[open-science] Content Mining Workshop

Sun Nov 4 02:03:20 UTC 2012

It would be nice to have a list of research questions/projects that involve or could benefit from content mining. A heavy-duty example is below, but I am sure there are several research topics that could benefit from commonly available tools and techniques as well as perhaps crowd/community participation.

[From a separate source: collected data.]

Mo 1.106 3.158 8.025
Mo 5.577 3.157 8.026
Mo 3.341 7.862 7.986
Mo 7.798 7.87 8.023
Mo 1.071 0.531 8.761
Mo 5.612 0.531 8.76
Mo 3.341 5.238 8.79
Mo 7.797 5.255 8.797
Mo 7.798 2.649 9.502
Mo 3.342 2.667 9.491
Mo 1.138 7.378 9.505
Mo 5.545 7.379 9.504
Mo 1.103 4.7 10.286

Here is an example of a content mining project some of my colleagues are working on

http://earthcube.ning.com/group/dark-geodata-concept-award/forum/topics/geodeepdive-bringing-dark-data-to-light

More info on the project at http://hazy.cs.wisc.edu/hazy/geodeepdive/

On Nov 3, 2012, at 3:21 PM, Peter Murray-Rust <pm286 at cam.ac.uk> wrote:

> More thoughts.
> 
> No one else is doing this (coordinating resources), but I feel there is a
> large hidden collection of people who want to do content-mining. They need
> a community and we are well placed to do this. The objective drivers are:
> * introductions to what is technically possible
> * overview of protocols
> * lists of existing software (crawlers, parsers, semantics, machine
> learning...)
> * lists of existing online resources (mining sites, name servers,
> geotaggers, etc.)
> * how to link results
> 
> There are some out-of-the-box solutions but many require research and
> customisation for each source / domain. It may be necessary to train
> Natural Language Processors and Machine Learning. This can strongly benefit
> from community - there are many opportunities for annotation and we should
> be exploring annottaions tools(including the OKF's).
> 
> Also this overlaps with the "lefthand end" of the School of Data and we
> should be exchanging information on a regular basis.
> 
> For myself I am currently developing a PDF2SVG toolkit (under AMI2). This
> has the goal of completely transforming all PDF to a simpler and more
> uniform representation. I am blogging this semi-regularly ,
> http://blogs.ch.cam.ac.uk/pmr. Again there is great scope for involvement
> to alpha test and this could be a useful way of people getting into the PDF
> area.
> 
> P.
> 

--
Puneet Kishor
Science and Data Policy at Creative Commons